* _What to produce_
Using the tutorial on population pyramids in R, explain in one to three sentences why the counts for women are negative in the dataset.

* _Text provided_
Creating a Population Pyramid in R
Population pyramids are often used in demography, public health, and social sciences to visualize the age and sex distribution of a population. In this tutorial, we will learn how to create a population pyramid in R using ggplot2
.
We need to load the ggplot2 package and create the dataset.
library(ggplot2)
df <- data.frame(
age_groups = factor(c("15-19", "20-24", "25-29", "30-34", "35-39", "40-44", "45-49", "50-54"), levels = c("50-54", "45-49", "40-44", "35-39", "30-34", "25-29", "20-24", "15-19")),
sex = factor(rep(c("Men", "Women"), each = 8)),
count = c(21, 22, 39, 44, 81, 77, 103, 92, -41, -139, -198, -209, -249, -253, -235, 0)
)
Note that we have made the counts for women negative. This is because in a population pyramid, the bars for men extend to the right, while the bars for women extend to the left. Making the counts for women negative allows us to achieve this effect.
Plot the Data
# plot the data
p <- ggplot(df, aes(x = age_groups, y = count, fill = sex)) +
geom_bar(stat = "identity", width = 0.9) +
coord_flip() +
scale_y_continuous(labels = abs) +
labs(x = "Age Group", y = "Count", fill = "Sex",
title = "Population Pyramid of Hypertension by Age and Sex") +
theme_minimal()
print(p)
Customizing the Population Pyramid
We can change the colors of the bars using the scale_fill_manual
function. Here, we will change the color for men to blue and the color for women to pink:
p + scale_fill_manual(values = c("blue", "pink"))
To make the chart more informative, we can add data labels to the bars. This can be done using the geom_text function:
Changing the color scheme:
p + theme(plot.background = element_rect(fill = "lightgrey"),
panel.grid.major = element_line(color = "white"),
panel.grid.minor = element_line(color = "white"))

* _Given entries_
Simulation summary

formula & space group & theory & remark & result \\
\hline
cubic Ta$_3$Mo$_5$ & #229 & DFT (r2SCAN) & - & Poisson's ratio (Hill) 0.327; aggregate compressional wave velocity V$_P$ 5.410 km s⁻¹; transverse elastic wave velocity in the polycrystal 2.741 km s⁻¹; θ$_D$ from the mean sound velocity 360.2 K \\
cubic TaAlCu$_4$ & #216 & EAM (force field) & - & Poisson's ratio (Hill) 0.306; aggregate compressional wave velocity V$_P$ 4.344 km s⁻¹; transverse elastic wave velocity in the polycrystal 2.295 km s⁻¹; θ$_D$ from the mean sound velocity 320.3 K \\
cubic FeCoNi$_6$ & #225 & MACE-MPA-0 (machine-learned potential) & - & Poisson's ratio (Hill) 0.289; aggregate compressional wave velocity V$_P$ 6.380 km s⁻¹; transverse elastic wave velocity in the polycrystal 3.476 km s⁻¹; θ$_D$ from the mean sound velocity 518.2 K \\
cubic Cs$_2$CdNiF$_6$ & #225 & DFT (r2SCAN) & not the ground state & Poisson's ratio (Hill) 0.293; aggregate compressional wave velocity V$_P$ 4.625 km s⁻¹; transverse elastic wave velocity in the polycrystal 2.502 km s⁻¹; θ$_D$ from the mean sound velocity 329.3 K \\
TiTcPtAl & F-43m & DFT-LDA & - & Poisson's ratio (Hill) 0.285 \\
cubic Mo$_6$CoRh & #200 & DFT (r2SCAN) & - & Poisson's ratio (Hill) 0.322; aggregate compressional wave velocity V$_P$ 6.335 km s⁻¹; transverse elastic wave velocity in the polycrystal 3.245 km s⁻¹; θ$_D$ from the mean sound velocity 439.7 K \\
Ba2MgSeO6 & Fm-3m & DFT (PBEsol) & - & Poisson's ratio (Hill) 0.242; aggregate compressional wave velocity V$_P$ 6.102 km s⁻¹; transverse elastic wave velocity in the polycrystal 3.561 km s⁻¹; θ$_D$ from the mean sound velocity 507.1 K \\
cubic TaRhCu$_4$ & #216 & MACE-MPA-0 (machine-learned potential) & - & Poisson's ratio (Hill) 0.313; aggregate compressional wave velocity V$_P$ 5.188 km s⁻¹; transverse elastic wave velocity in the polycrystal 2.708 km s⁻¹; θ$_D$ from the mean sound velocity 385.9 K \\
orthorhombic Mn$_2$Fe$_2$PdNi$_5$ & #47 & DFT (r2SCAN) & - & Poisson's ratio (Hill) 0.320; aggregate compressional wave velocity V$_P$ 5.585 km s⁻¹; transverse elastic wave velocity in the polycrystal 2.876 km s⁻¹; θ$_D$ from the mean sound velocity 419.4 K \\
Li3MnPt4Sn4 & P-43m & DFT (r2SCAN) & not the ground state & Poisson's ratio (Hill) 0.392; aggregate compressional wave velocity V$_P$ 3.596 km s⁻¹; transverse elastic wave velocity in the polycrystal 1.514 km s⁻¹; θ$_D$ from the mean sound velocity 188.8 K \\
Cr3Si-type Ta$_3$Si & - & DFT (r2SCAN) & - & Poisson's ratio (Hill) 0.322; aggregate compressional wave velocity V$_P$ 4.729 km s⁻¹; transverse elastic wave velocity in the polycrystal 2.425 km s⁻¹; θ$_D$ from the mean sound velocity 317.3 K \\
SnP2 & Pa-3 & MACE-MPA-0 (machine-learned potential) & - & Poisson's ratio (Hill) 0.241; aggregate compressional wave velocity V$_P$ 4.745 km s⁻¹; transverse elastic wave velocity in the polycrystal 2.773 km s⁻¹; θ$_D$ from the mean sound velocity 329.5 K \\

Calculated properties

- BaMnP2O7(01-1) surface (space group P-1), O-terminated, with O and Ba beneath, from the bulk band edges: r²SCAN+U ionisation energy 5.35 eV
- quadruple perovskite CaCu3Mn4O12 (space group Im-3), (310) surface, ending in Cu (out of Cu2Mn2) over 3 O, from the bulk band edges: r²SCAN ionisation energy 5.43 eV
- C2H7GdO8S (space group P-1), (01-1) surface, ending in H (out of HO) over H (out of GdC2H2O2), O, O, H, H, H, GdC2HO2 (out of GdC2H2O2), O (out of HO) and O, from the bulk band edges: HSE ionisation energy 7.38 eV
- InNb3O9(10-2) surface (space group P21), terminated by 2 O, with 2 O and O beneath, from the bulk band edges: HSE ionisation energy 8.73 eV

{"formula": "NiPd2PtGe2", "sg": "P-4m2, #115", "xc": "PBEsol", "lowest zone-center optical phonon frequency (negative if imaginary) [cm⁻¹]": 77.31, "phonon-limited basal-plane resistivity at room temperature [μΩ-cm]": 25.34, "c-axis ρ_e-ph at room temperature [μΩ-cm]": 34.48, "electron-phonon coupling constant λ": 0.199, "electron mean free path (EMFP) at room temperature [nm]": 15.08}
{"formula": "ReSSe", "sg": "P3m1, #156", "xc": "r²SCAN+D3(BJ)", "lowest zone-center optical phonon frequency (negative if imaginary) [cm⁻¹]": 17.33}
{"formula": "YTeH", "sg": "P-6m2, #187", "xc": "SevenNet-0+D3(BJ) (machine-learned potential)", "lowest zone-center optical phonon frequency (negative if imaginary) [cm⁻¹]": 131.4}
{"formula": "monoclinic barium bismuthate", "sg": "C2/m, #12", "case": "biaxially strained by +1% in the (001) plane", "xc": "SevenNet-l3i5 (machine-learned potential)", "lowest zone-center optical phonon frequency (negative if imaginary) [cm⁻¹]": 39.43}
{"formula": "FeTa5", "sg": "P4/mmm, #123", "case": "+2.4% (100) biaxial strain, out-of-plane dimension fixed", "xc": "HSE06", "lowest zone-center optical phonon frequency (negative if imaginary) [cm⁻¹]": -65.38}
{"formula": "AgZn3", "sg": "Cmmm, #65", "xc": "LDA", "lowest zone-center optical phonon frequency (negative if imaginary) [cm⁻¹]": 91.85}
{"formula": "ZnPt2Au", "sg": "I-4m2, #119", "case": "biaxially strained by -3% in the (001) plane", "xc": "r2SCAN", "lowest zone-center optical phonon frequency (negative if imaginary) [cm⁻¹]": 79.05}
{"formula": "AuBO2", "sg": "Fmmm", "xc": "HSE12s", "lowest zone-center optical phonon frequency (negative if imaginary) [cm⁻¹]": 87.46}
{"formula": "PdCu4La", "sg": "F-43m, #216", "xc": "HSE06", "lowest zone-center optical phonon frequency (negative if imaginary) [cm⁻¹]": 77.06}
{"formula": "scandium oxyorthosilicate", "sg": "Cmc21, #36", "xc": "PBEsol", "lowest zone-center optical phonon frequency (negative if imaginary) [cm⁻¹]": 130.3}
{"formula": "ordered Hg0.4Zn0.6S", "sg": "R3m, #160", "case": "under uniaxial strain of +2% in the [11-20] direction, other dimensions fixed", "xc": "HSE06", "lowest zone-center optical phonon frequency (negative if imaginary) [cm⁻¹]": 25.70}
{"formula": "Zr2CaSeO8", "sg": "Cmmm, #65", "case": "with the lattice vectors of CaZr2TeO8", "xc": "MACE-MPA-0 (machine-learned potential)", "lowest zone-center optical phonon frequency (negative if imaginary) [cm⁻¹]": 79.84}
{"formula": "NiSn", "sg": "P63/mmc", "case": "+1.5% uniaxial strain along [0001]", "xc": "WC", "lowest zone-center optical phonon frequency (negative if imaginary) [cm⁻¹]": 142.8}
{"formula": "SnNiNb", "sg": "F-43m, #216", "case": "P = 3 GPa", "xc": "HSE12s", "lowest zone-center optical phonon frequency (negative if imaginary) [cm⁻¹]": 208.4}
{"formula": "SnS2", "sg": "Pbca", "xc": "PET-MAD-S 1.6 (machine-learned potential)", "lowest zone-center optical phonon frequency (negative if imaginary) [cm⁻¹]": 50.39}
{"formula": "YLi2NaP2", "sg": "P-3m1, #164", "xc": "r2SCAN", "lowest zone-center optical phonon frequency (negative if imaginary) [cm⁻¹]": 135.8, "mean electronic dielectric constant ε_∞": 8.850, "isotropically averaged refractive index n(λ → ∞)": 2.975}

Task: estimate the PET-OMat-S (machine-learned potential) result for orthorhombic CdPPbSb [I2₁2₁2₁, no. 24].
Answer: isotropic shear modulus μ (Hill approximation) 13.28 GPa, E_VRH 35.70 GPa, polycrystalline Poisson's ratio ν (Hill average) 0.344, v_L (polycrystal) 3.048 km/s, v_t (polycrystal) 1.485 km/s and elastic-constant Debye temperature T_D 155.5 K

Task: estimate the MACE-MPA-0 (machine-learned potential) result for monoclinic CoNi₂Pd₆Sn₃ [C2/m, no. 12].
Answer: isotropic shear modulus μ (Hill approximation) 58.80 GPa, E_VRH 155.0 GPa, polycrystalline Poisson's ratio ν (Hill average) 0.318, v_L (polycrystal) 4.593 km/s, v_t (polycrystal) 2.372 km/s and elastic-constant Debye temperature T_D 317.1 K

Task: estimate the MACE-MPA-0 (machine-learned potential) result for trigonal Co₇Fe₂ [P3̄1m, no. 162].
Answer: isotropic shear modulus μ (Hill approximation) 56.18 GPa, E_VRH 150.1 GPa, C11 277.1 GPa, C12 106.6 GPa, C13 74.14 GPa and C33 310.4 GPa

Task: estimate the PET-OMAD-S (machine-learned potential) result for ScNbN2 [P-3m1].
Answer: isotropic shear modulus μ (Hill approximation) 148.3 GPa, E_VRH 370.3 GPa, max. Γ phonon freq. (computed cell) 661.7 1/cm, E − E(P63/mmc ordering) 166.0 meV atom⁻¹, polycrystalline Poisson's ratio ν (Hill average) 0.249 and v_L (polycrystal) 8.304 km/s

Simulation summary

When C14H6K2O18Tb2 (P-1) is calculated with r2SCAN+rVV10 shifted to the HSE06 gap, the n (λ = 589 nm, E at 37° to a) is 1.63, the index of refraction at 589 nm along a principal axis tilted 20° from b is 1.72 and the refractive index at 53° from [001] at a wavelength of 589 nm is 1.84.

We ran DFT (r2SCAN) on VNi4Ru (Cmcm) and found that its Re(ε) at 633 nm is -10 and its imaginary part of the relative permittivity at 633 nm is 44.

When HfTi2N3 (Immm) is calculated with DFT (r2SCAN), the bulk modulus is 280 GPa.

We ran r2SCAN+rVV10 on (H3O)UO2(HSeO3)(SeO4) (P21/c) and found that its formation enthalpy is -1.44 eV atom⁻¹.

When Ba6PtAu (P-31c) is calculated with DFT (r2SCAN), the bulk modulus is 14 GPa.

We ran DFT (r2SCAN) on NpO(AsO4) (C2/c) and found that its arsenic electric field gradient (Vzz) is 2.68 ×10²¹ V/m², its quadrupole asymmetry parameter for arsenic is 0.92, its modulus of the arsenic nuclear quadrupole coupling e²Qq/h is 20.2 MHz and its highest As NQR frequency is 11.4 MHz.

We ran r2SCAN+rVV10 on La4PNSe2 (P2/m) and found that its interband imaginary permittivity ε″ at 3 eV is 4.2 and its interband imaginary permittivity ε″ at 5 eV is 7.2.

When Ac2WMoN6 (P4mm) is calculated with DFT (r2SCAN), the volume per atom is 13.7 Å³/atom.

Calculated properties

| Crystal | Space group | System | Method | Remark | Highest zone-center phonon frequency [cm-1] | observed |
|---|---|---|---|---|---|---|
| Ga3Al2N2Sb3 | I-4m2 | - | DFT-PBEsol | without LO-TO splitting | 473 | - |
| AgPd2Sn | P4mm | - | DFT-PBEsol | without LO-TO splitting | 182 | - |
| CsMgH2F | P4/mmm | - | r²SCAN+D3(BJ)-ATM | without LO-TO splitting | 901 | - |
| Ca3Al2O6 | I4/mmm | at 6 GPa | DFT (r2SCAN) | without LO-TO splitting | 802 | - |
| Ca6ZrSe8 | Fm-3m | -2.4% biaxial strain in the (111) plane | DFT (r2SCAN) | without LO-TO splitting | 272 | - |
| NOBrF4 | I4cm | at 3 GPa | rVV10 | without LO-TO splitting | 2161 | - |
| Cu2GaBTe4 | I-4 | +0.5% uniaxial strain along [100] | DFT (r2SCAN) | without LO-TO splitting | 481 | - |
| MgCo2In | Fm-3m | - | SevenNet-l3i5 (machine-learned potential) | without LO-TO splitting | 233 | - |
| quaternary Heusler MnCoNiSn | - | +1% biaxial strain in the (001) plane | hybrid DFT (HSE06) | without LO-TO splitting | 227 | - |
| ordered Ga0.2Al0.8P0.2As0.8 | Imm2 | - | DFT (LDA) | without LO-TO splitting | 432 | - |
| CdHg4SSe4 | Imm2 | - | Stillinger-Weber (force field) | without LO-TO splitting | 336 | - |
| Ni2Co3Pd | P-6m2 | - | DFT-PBEsol | without LO-TO splitting | 303 | - |
| MnAu2 | Immm | on the lattice of MnPt2 | hybrid DFT (HSE06) | without LO-TO splitting | 228 | - |
| B4P3Sb | Amm2 | - | DFT-PBEsol | without LO-TO splitting | 787 | - |
| Pb2Cd2S3Te | Cm | - | DFT-PBEsol | doubtful: this method may have relaxed the cell to another structure than the given one; without LO-TO splitting | 228 | - |
| LuCoIn5 | P4/mmm | - | MACE-MPA-0 (machine-learned potential) | without LO-TO splitting | 171 | - |
| LuZrF6 | Fm-3m | - | DFT (r2SCAN) | without LO-TO splitting | 564 | - |
| Mo3Rh | P6_3/mmc | - | DFT-PBEsol | without LO-TO splitting | 230 | - |
| K2TlPO4 | I-42m | - | hybrid DFT (HSE06) | without LO-TO splitting | 992 | - |
| HfAu2 | I4/mmm | - | MACE-MPA-0 (machine-learned potential) | without LO-TO splitting | 149 | - |
| ZrWSeTe3 | P3m1 | - | r²SCAN+rVV10 | without LO-TO splitting | 264 | - |
| CsLi2BiBr6 | R-3 | +0.5% biaxial strain in the (10-10) plane | DFT (r2SCAN) | without LO-TO splitting | 245 | - |
| Rb3BAs2 | C2/c | at 1.5 GPa | DFT-PBEsol | without LO-TO splitting | 997 | - |
| SrO2 | Cmcm | +1.5% uniaxial strain along [001] | r²SCAN+D3(BJ) | without LO-TO splitting | 892 | unstrained SrO2 (I4/mmm): highest zone-centre phonon 865 cm⁻¹ (powder, Raman) |
| VMnCd | I4mm | - | DFT (r2SCAN) | without LO-TO splitting | 304 | - |
| AsNO | Cc | - | DFT-PBEsol | without LO-TO splitting | 957 | - |
| La4S2TeSeH4 | C2/m | - | DFT (r2SCAN) | without LO-TO splitting | 1061 | - |
| Pd3Si2 | R-3m | -1.2% biaxial strain in the (0001) plane | DFT-PBEsol | without LO-TO splitting | 392 | - |
| Ge3C | R-3m | +1.6% biaxial strain in the (0001) plane | MACE-MPA-0 (machine-learned potential) | without LO-TO splitting | 498 | - |
| CaLaIn4 | Imm2 | -3% uniaxial strain along [100], other dimensions held | DFT-PBEsol | without LO-TO splitting | 170 | - |
| Na2CsNbO4 | I-42m | - | GAM | without LO-TO splitting | 768 | - |
| AsSI | P21/m | on the lattice of AsSBr | HSE06+D3 | without LO-TO splitting | 360 | - |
Simulation summary

[RPBE] Al at the Σ5 (210)[001] symmetric tilt grain boundary in fcc Cu, one solute atom per 0.86 nm² (remark: only its sign in r2SCAN was checked against measurements): change in Griffith work of interfacial separation per solute atom (Rice-Wang, negative if embrittling), solute at the energetically preferred site on either fracture surface = 0.11 eV
[optB88-vdW//rev-vdW-DF2] Hf/N-terminated HfN(100) with adsorbed Hf(NH)Cl3 (remark: the same calculation in rev-vdW-DF2 missed its lab check): formation energy relative to Hf(s), HCl(g), NH3(g) and H2(g) = -9.54 eV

When WTa₂ in P-3m1, No. 164 is calculated with PW91, the mean density of states in a window of roughly ±0.2 eV centred on E_F is 0.914 states/eV per atom.

We ran HSE06@PBE on Cd₂InGa₃O₈ in R-3m, No. 166 (under biaxial strain of +1.2% in the (0001) plane) and found that its theoretical energy gap is 2.83 eV.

Calculated properties

- zinc-blende BePo (F4̄3m): hybrid DFT (HSE06) least vertical distance from the holes' band to the next, near its edge, in HSE06 0.00 eV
Calculations on monoclinic Ag2TeS2 in C2/m with r2SCAN+rVV10, for the best-conducting or the mean polarisation (remark: above a zero of ε1 at 0.68 eV that is too damped to count) yield a lowest plasmon energy ħω_p (highest-conductivity or averaged polarization) of 14.16 eV.
Calculations on orthorhombic Ni4Nb in Imma with r2SCAN, for the best-conducting or the mean polarisation (remark: above a zero of ε1 at 0.28 eV that is too damped to count) yield a lowest plasmon energy ħω_p (highest-conductivity or averaged polarization) of 15.11 eV.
First-principles data

a near-interface C dangling bond with three Si neighbours in SiO₂ on the polar 4H-SiC surfaces (0.9 Å inside 4H-SiC from interface 2, SiO₂/4H-SiC on the (0001̄) C face) was studied in HSE (remark: one site in one model; this method failed its lab check), where its transition level above valence band of 4H-SiC (0/-1) equals 1.84 eV.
DFT results

anisotropic Eliashberg theory in r2SCAN run on HoBeSi [P-6m2] finished: anisotropic Eliashberg Tc (r2SCAN) = 0.0 K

hexagonal molybdenum(III) chloride [P6$_{3}$/mcm] by r²SCAN+U+rVV10 -> density 3.29 g/cm³; vs experimental value: MoCl3 (phase not stated): density 3.714 g/cm³ (298 K)
rhombohedral KIrS$_{2}$ [R-3m] by r²SCAN -> volume 20.0 Å³/atom
rhombohedral Li$_{2}$CaC [R-3m] by r²SCAN -> volume 13.6 Å³/atom
orthorhombic Ni$_{4}$SiAs [Pmn2$_{1}$] by r²SCAN -> energy of formation -0.35 eV/atom
K2CuMoF6 [P-3m1], transition: Néel by r²SCAN+U fit to orders -> Curie-Weiss temperature by the fit to orders -21 K
Ca2C3 [Pnnm] by r²SCAN -> energy of formation -0.25 eV/atom
inverse spinel Mg2SnO4 [Imma] by r²SCAN -> density 4.76 g/cm³, cohesive energy 5.08 eV/atom; vs experimental value: Mg2SnO4 (Fd-3m): density 4.74 g/cm³
rhombohedral ZrSbO$_{3}$F$_{3}$ [R3] by r²SCAN -> bulk modulus 30 GPa
rhombohedral K$_{4}$ZnAs$_{2}$ [R-3m] by r²SCAN+rVV10 -> density 2.47 g/cm³, energy above competing phases -50 meV/atom, cohesive energy 2.21 eV/atom
rhombohedral Ta$_{5}$B$_{12}$ [R-3m], spin polarization neglected by r²SCAN -> energy of formation -0.71 eV/atom
cubic TaFe [Pm-3m] by r²SCAN -> volume 14.3 Å³/atom
orthorhombic LiCuCoF$_{6}$ [Cmmm] by r²SCAN+U -> energy of formation -2.27 eV/atom
tetragonal Tl$_{2}$WCl$_{6}$ [P4/mnc] by r²SCAN+U+rVV10 -> energy of formation -1.17 eV/atom
orthorhombic lutetium orthotantalate [Pnna] by r²SCAN -> electronic permittivity by r2SCAN 4.40; vs experimental value: LuTaO4 (M'-type fergusonite, P2/a, P2/c): electronic permittivity 4.18 (ceramic, 300 K, infrared reflectivity fit)
rhombohedral Pt$_{2}$Te$_{3}$ [R-3m], spin polarization neglected by optB86b-vdW -> volume 23.7 Å³/atom
monoclinic manganese(III) oxide hydroxide [P2$_{1}$], transition: Curie by r²SCAN+U fit to orders -> Curie-Weiss temperature by the fit to orders 162 K, magnon bandwidth by the fit to orders 37 meV, spin-wave stiffness by the fit to orders 39 meV Å²
BaMg2Ge2 [I4/mmm] by r²SCAN+rVV10 -> net moment 0.00 μB/atom
cubic TlLaTe$_{2}$ [Fm-3m] by r²SCAN+rVV10 -> net moment 0.00 μB/atom
monoclinic Cs$_{2}$In$_{3}$Sb$_{3}$Te [Cm] by r²SCAN+rVV10 -> bulk modulus 19 GPa
trigonal AgCuF$_{6}$ [P312] by r²SCAN -> largest atomic moment 1.05 μB, magnetisation 0.00 T
Ti2NiOs [Fm-3m], (111) surface by r²SCAN -> surface energy 2.30 J/m2
trigonal SrBi$_{4}$Te$_{4}$ [P-3m1] by HSE -> calculated band gap 0.00 eV
Rb2CuFeO4 [I-4] by GGA-PBE -> lead of parallel spins over the best other order 52.3 meV per magnetic atom
hexagonal BaFeO$_{3}$ by r²SCAN+U -> volume 12.8 Å³/atom; vs experimental value: BaFeO3 (R3m): volume 13.08 Å³/atom (293 K, diffraction)
cubic Cs$_{2}$RbLuCl$_{6}$ [Fm-3m] by an optimally tuned hybrid (PBE-based) -> tuned share of exact exchange at short range 47.8 %, spread of the Wannier function that it's tuned on 6.39 Å²
tetragonal Ti$_{4}$NiCu [P4/mmm] by r²SCAN -> shear modulus 59.2 GPa, Young's modulus 156 GPa
cubic ScCo$_{2}$As [Fm-3m] by r²SCAN -> volume 13.1 Å³/atom
orthorhombic KTaMoO$_{6}$ [Ima2], spin polarization neglected by r²SCAN -> density 4.73 g/cm³, cohesive energy 6.07 eV/atom
CsAgCl2 [P4/nmm] by HSE -> calculated band gap 3.78 eV; vs experimental value: CsAgCl2 (Cmcm): band gap 4.17 eV (powder, UV-vis absorption)
orthorhombic Mn$_{4}$O$_{3}$F$_{4}$ [Fdd2] by r²SCAN+U -> largest atomic moment 4.24 μB, magnetisation 0.00 T, lead of parallel spins over the best other order -5 meV per magnetic atom
rhombohedral lithium borofluoride [R-3] by r²SCAN+rVV10 -> bulk modulus 32 GPa
YAuZn [P63/mmc] by GGA-PBE -> energy of formation -0.70 eV/atom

Compound, Space group, Theory, Result
Ca3Pt2, P-3m1, r²SCAN, D(E_F) 0.36 per eV per atom
C6H6CuN5, Pmmn, r2SCAN+rVV10, formation energy per atom 0.10 eV/atom
LaMgPdAg, R3m, r²SCAN, occupation n_4d per Ag atom 9.8; Ag 4d-band center vs. E_F (occupied states) -5.44 eV
TaCoB4, P6/mmm, r²SCAN, Fermi-level density of states g(E_F) in the presence of SOC 0.17 per eV per atom; spin-orbit-corrected cohesive energy E_coh 6.51 eV/atom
Calculated properties

With DFT-r2SCAN, we obtain for MgCdTe2 (P4/mmm) (1 + 1 superlattice) (remark: doubtful: two programs disagree under PBEsol) an extinction coefficient at 193 nm of 2.311.
Calculations on Ag5Pd5Sn2 (Pmmm) (1 + 1 superlattice) with DFT-r2SCAN yield an extinction coefficient at 193 nm of 1.552.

At the PBEsol level, a (10-10)-cut slab of zinc sulphide (about 13 Å thick, with Te for the outermost S) shows an ionization potential of 4.49 eV.
At the r2SCAN level, ordered Ge0.8Si0.2 (I-4m2, #119) shows a lattice constant a of 3.980 Å and a lattice constant c of 28.05 Å.
At the LDA level, an isolated sheet of beta-gallium(II) sulfide (P63/mmc, #194) (1 layer) shows an ionization potential of 6.32 eV. Experiment gives GaS (P63/mmc) an ionisation energy of 6.5 eV.
According to PBE, SnP (P-3m1) has a lattice constant a of 4.162 Å and a lattice constant c of 6.952 Å. When it is measured, a = 4.392, c = 6.04 Å (hexagonal).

Computed values

| crystal | system | theory | remark | harmonic vibrational frequency of the band's lowest mode [cm⁻¹] | upper end of the band's harmonic frequency range [cm⁻¹] |
|---|---|---|---|---|---|
| clean (2 × 1) Si(001) surface | band of the bend of GeH bonded to Ge and two Si (2 modes per cell) at the reacting site after the step SiH2Cl2(g) → SiHCl2* + H* (at the two atoms of one dimer (bare Ge and bare Ge)), 2.4 nm² cell | r2SCAN+rVV10 | the product may have lower forms | 551 | 570 |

{"formula": "C11H13Cl2N3O8", "sg": "P21", "xc": "r²SCAN+rVV10", "N 2p orbital occupancy per atom": 3.6, "N 2p-band center vs. VBM (occupied states) [eV]": -6.64, "Cl 3p orbital occupancy per atom": 1.4, "Cl 3p-band center vs. VBM (occupied states) [eV]": -8.29}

* _Solution for this task_
In a population pyramid, the bars for men extend to the right, while the bars for women extend to the left. Making the counts for women negative produces this effect.